NRI’s interim director, Professor Ben Bennett chaired the discussion titled - ‘Food waste(d) – how can we feed our cities?’ - which took place in the leafy environment of Kew’s Temperate House. It was the sixth in a planned schedule of eight discussions, all of which aim to explore the future of food in the wake of the climate and biodiversity crises.
Ben Bennett leads the Centre for Food Loss and Waste Reduction – FloW – at NRI, which focusses on measuring and finding solutions to postharvest losses in food systems across the developing world. He’s also a board member of the Africa Postharvest Loss Information System funded by the Bill and Melinda Gates Foundation and was co-author of the World Bank report “Missing Food”.
Panel guests comprised Carolyn Steel, a writer whose work includes the award-winning Hungry City: How Food Shapes Our Lives (2008) and Sitopia: How Food Can Save the World (2020); Kaajal Modi, a multidisciplinary designer, artist and creative researcher who’s working through material practices of fermenting and crafting in order to engage diverse communities into discussions about the future of culture, technology and ecology, and Louisa Ziane who set up Toast Ale in 2015, a ‘planet saving’ brewery that makes beer out of leftover bread.

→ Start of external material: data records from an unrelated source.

Tetragonal Pd7GeSi6 from first principles

This crystal was modelled from Co7GeSi6 (P4/mmm; itself made from CoSi by substitution) by replacing Co by Pd.

Method
Structure relaxed by PBEsol in the program VASP. Relaxed separately: the machine-learned potential MACE-MPA-0.

Computing times, on virtual CPUs of a shared Intel Xeon server
Method | k-points | One run
PBEsol (VASP) | 11×11×2 | 1.8 min on 6 CPUs
r2SCAN (VASP) | 11×11×2 | 4 min on 8 CPUs
MACE-MPA-0 | n/a | under 1 s on 1 CPU
One run is the wall time to compute the 14-atom cell from scratch, at fixed geometry with those k-points, plus any analysis of its bands, orbitals and charges, which differs between methods.

The density of states is a broadened average over interpolated bands, and can be 20% or more from the value at the Fermi level itself.

Properties
Method | Formation energy (eV/atom) | Volume per atom (Å³) | Density of states within 0.4 eV of E_F (states/eV per atom)
PBEsol | −0.366 | 14.15 | 0.37
MACE-MPA-0 | −0.279 | 14.59 | n/a

It has no band gap in PBEsol.

Stability
At 0 K, MACE-MPA-0 finds a vibration that is very soft or unstable.

Structure
The crystal is tetragonal, P4/mmm (No. 123), with a = 3.001 Å, c = 22.007 Å. Its sites are Si 2h (1/2, 1/2, 0.1498), 2h (1/2, 1/2, 0.2904), 2h (1/2, 1/2, 0.4301); Pd 2g (0, 0, 0.2230), 2g (0, 0, 0.0897), 2g (0, 0, 0.3610), 1b (0, 0, 1/2); Ge 1c (1/2, 1/2, 0).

Hexagonal TaMo3S6Te2 from first principles

The starting structure is that of MoS2 (P6_3/mmc), with 1/4 of the S replaced by Te and 1/4 of the Mo replaced by Ta in one ordered arrangement.

Method
VASP relaxed the cell in PBE+D3(BJ), with PBE PAW potentials (S, Mo_sv, Te, Ta_pv), a 450 eV cutoff, Gaussian smearing of 0.1 eV.

Computing times, on virtual CPUs of a shared server
Method | k-points | One run
PBE+D3(BJ) (VASP) | 11×11×1 | 3 min on 2 CPUs
r2SCAN+rVV10 (VASP) | 11×11×1 | 20 min on 4 CPUs
One run is the wall time to compute the 12-atom cell from scratch, at fixed geometry with those k-points, plus any analysis of its bands, orbitals and charges, which differs between methods.

The density of states is a broadened average over interpolated bands, and can be 20% or more from the value at the Fermi level itself. The formation energy's elemental references include the S8 molecule.

Structure
The crystal is hexagonal, P-6m2 (No. 187), with a = 3.262 Å, c = 24.928 Å. Its sites are S 2h (1/3, 2/3, 0.1785), 2i (2/3, 1/3, 0.0633), 2h (1/3, 2/3, 0.3012); Mo 2i (2/3, 1/3, 0.2399), 1d (1/3, 2/3, 1/2); Te 2i (2/3, 1/3, 0.4228); Ta 1c (1/3, 2/3, 0).

Properties
Property | PBE+D3(BJ)
Formation energy (eV/atom) | −0.818
Volume per atom (Å³) | 19.15
Density of states within 0.4 eV of E_F (states/eV per atom) | 0.23

It has no band gap in PBE+D3(BJ).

Computed properties of Hf3TaC4 (P-43m)

This crystal was built from SiC (F-43m) by replacing Si by Hf, then replacing 25% of the Hf by Ta in an ordered pattern.

Method
The geometry is from PBEsol (VASP, 520 eV cutoff) under symmetry constraints. Values from the machine-learned potential PET-MAD-S 1.6 follow a separate relaxation.

Computing times, on virtual CPUs of a shared server
Method | k-points | One run
PBEsol (VASP) | 7×7×7 | 46 s on 1 CPU
MS2 (VASP) | 7×7×7 | 2.9 min on 1 CPU
PET-MAD-S 1.6 | n/a | under 1 s on 1 CPU
One run is the wall time to compute the 8-atom cell from scratch, at fixed geometry with those k-points, plus any analysis of its bands, orbitals and charges, which differs between methods.

The density of states is a broadened average over interpolated bands, and can be 20% or more from the value at the Fermi level itself. The formation energy's elemental references include diamond-cubic C.

Properties
Property | PBEsol | PET-MAD-S 1.6
Formation energy (eV/atom) | −0.264 | −0.487
Volume per atom (Å³) | 15.06 | 15.36
Bulk modulus (GPa) | 185 | 171
Density of states within 0.4 eV of E_F (states/eV per atom) | 0.31 | n/a
Shear modulus (GPa) | 53 | 68

It has no band gap in PBEsol.

Experiment
A sample of this composition has been made, with a cell that fits Fm-3m (Deadmore, 1966).

Stability
At 0 K, PBEsol finds no imaginary vibration at the zone centre. Its PBEsol energy of mixing from HfC and TaC in the F-43m structure is −30 meV/atom.

Structure
The crystal is cubic (P-43m). Its primitive cell in JSON:
{"lattice_angstrom": [[-4.9391, 0.0, 0.0], [0.0, 0.0, 4.9391], [0.0, 4.9391, 0.0]], "species": ["C", "C", "C", "C", "Ta", "Hf", "Hf", "Hf"], "fractional": [[0.008, 0.992, 0.992], [0.008, 0.508, 0.508], [0.492, 0.992, 0.508], [0.492, 0.508, 0.992], [0.25, 0.75, 0.75], [0.25, 0.25, 0.25], [0.75, 0.75, 0.25], [0.75, 0.25, 0.75]]}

Crystal record: Ga2Sc3AlN4P2 (Cm)

Ga2Sc3AlN4P2 was derived from GaAl2N2P (Cm; itself made from AlN by substitution) by replacing 75% of the Al by Sc in an ordered pattern.

How was it computed?
r2SCAN: meta-GGA DFT (VASP), gave the structure
HSE06: hybrid DFT (VASP), at the r2SCAN geometry
PBEsol: plane-wave DFT (VASP), relaxed for itself

Computing times, on virtual CPUs of a shared Intel Xeon server
Method | k-points | One run
r2SCAN (VASP) | 7×5×7 | 3 min on 8 CPUs
PBEsol (VASP) | 7×5×7 | 5.5 min on 2 CPUs
v2-sregTM (VASP) | 7×5×7 | 2.9 min on 6 CPUs
HSE06 (VASP) | 4×3×4 | 25 min on 16 CPUs
One run is the wall time to compute the 12-atom cell from scratch, at fixed geometry with those k-points, plus any analysis of its bands, orbitals and charges, which differs between methods.

A machine-learned potential finds that this structure, once disturbed, distorts and gains at least 143 meV per atom. The formation energy's elemental references include orthorhombic P.

Where are the atoms?
data_Ga2Sc3AlN4P2
_symmetry_space_group_name_H-M 'Cm'
_symmetry_Int_Tables_number 8
_cell_length_a 19.011
_cell_length_b 3.589
_cell_length_c 5.557
_cell_angle_alpha 90
_cell_angle_beta 91.97
_cell_angle_gamma 90
loop_
_atom_site_label
_atom_site_fract_x
_atom_site_fract_y
_atom_site_fract_z
N1 0.4385 0 0.0971
N2 0.8848 0 0.6182
N3 0.7928 0 0.1269
N4 0.1077 0 0.1145
Sc1 0.4241 0 0.4754
Al1 0.7967 0 0.4691
Sc2 0.2297 0 0.0733
Sc3 0.1093 0 0.4761
P1 0.2354 0 0.5992
P2 0.543 0 0.643
Ga1 0.8901 0 0.9734
Ga2 0.5479 0 0.0537

What does the calculation predict?
Band gap (eV): r2SCAN gives 1.12, HSE06 gives 1.63, PBEsol gives 0.76
Formation energy (eV/atom): r2SCAN gives −0.962, PBEsol gives −0.842
Volume per atom (Å³): r2SCAN gives 15.79, PBEsol gives 15.53
Harmonic-mean electron mass (m_e): r2SCAN gives 0.467, PBEsol gives 0.464

In r2SCAN the gap is indirect; the valence edge is mainly P p and Sc d.

What is known of its stability?
At 0 K, the machine-learned potential PET-OMAD-S finds it unstable, with imaginary vibration at the zone centre (down to 50i cm⁻¹).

Computed properties of Zr2PtAg (P4/mmm)

Zr2PtAg was modelled from Zr2PtCu (P4/mmm; itself made from CuZr by substitution) by replacing Cu by Ag.

VASP relaxed the cell in PBEsol, with PBE PAW potentials (Zr_sv, Ag, Pt), a 500 eV cutoff, Gaussian smearing of 0.1 eV. A copy was also relaxed with the machine-learned potential PET-OMat-S.

Computing times, on virtual CPUs of a shared server
Method | k-points | One run
PBEsol (VASP) | 12×12×6 | 95 s on 1 CPU
r2SCAN (VASP) | 12×12×6 | 4.4 min on 2 CPUs
PET-OMat-S | n/a | under 1 s on 1 CPU
One run is the wall time to compute the 4-atom cell from scratch, at fixed geometry with those k-points, plus any analysis of its bands, orbitals and charges, which differs between methods.

A machine-learned potential finds that this structure, once disturbed, distorts and gains at least 49 meV per atom. The density of states is a broadened average over interpolated bands, and can be 20% or more from the value at the Fermi level itself. The Fermi velocity is from interpolated bands, which at times puts it 10 to 20% too low.

The crystal is tetragonal (P4/mmm). Its primitive cell in extended XYZ format, in Å:
4
Lattice="3.3413 0 0 0 3.3413 0 0 0 6.7465" pbc="T T T"
Ag 0 0 3.373
Zr 1.671 1.671 1.608
Zr 1.671 1.671 5.139
Pt 0 0 0

Property | Method and value
Formation energy (eV/atom) | PBEsol gives −0.491, PET-OMat-S gives −0.485
Volume per atom (Å³) | PBEsol gives 18.83, PET-OMat-S gives 19.58
Bulk modulus (GPa) | PET-OMat-S gives 127
Density of states at E_F (states/eV per atom) | PBEsol gives 1.00
Highest phonon at Γ (cm⁻¹) | PBEsol gives 200, PET-OMat-S gives 184
Mean Fermi velocity (10⁵ m/s) | PBEsol gives 3.8

It has no band gap in PBEsol, and the states at the Fermi level are mainly Zr d.

At 0 K, PBEsol finds no imaginary vibration at the zone centre, though PET-OMat-S finds it unstable, with imaginary vibration in a supercell of 64 atoms (down to 44i cm⁻¹).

The discussion centred around the state of our food systems now and the scale of the problems we are facing in terms of food security in the UK and globally. Questions were raised over whether the issue of food loss and waste is an individual, or a systems and governmental problem to solve, and the panel members introduced examples of solutions and how they might contribute to feeding our global and increasingly urban, population for decades to come.
Professor Bennett says: “It was fascinating to discuss this complex problem from different perspectives: art, culture, enterprise, cities, but also to address new challenges such as a gendered view of food loss and waste and the important issue of de-colonising food system globally.”
There are two more talks planned in this series; ‘A healthy body for a healthy planet’ on 25th August, and ‘Transforming our food systems for tomorrow’ will close the run on 8th September.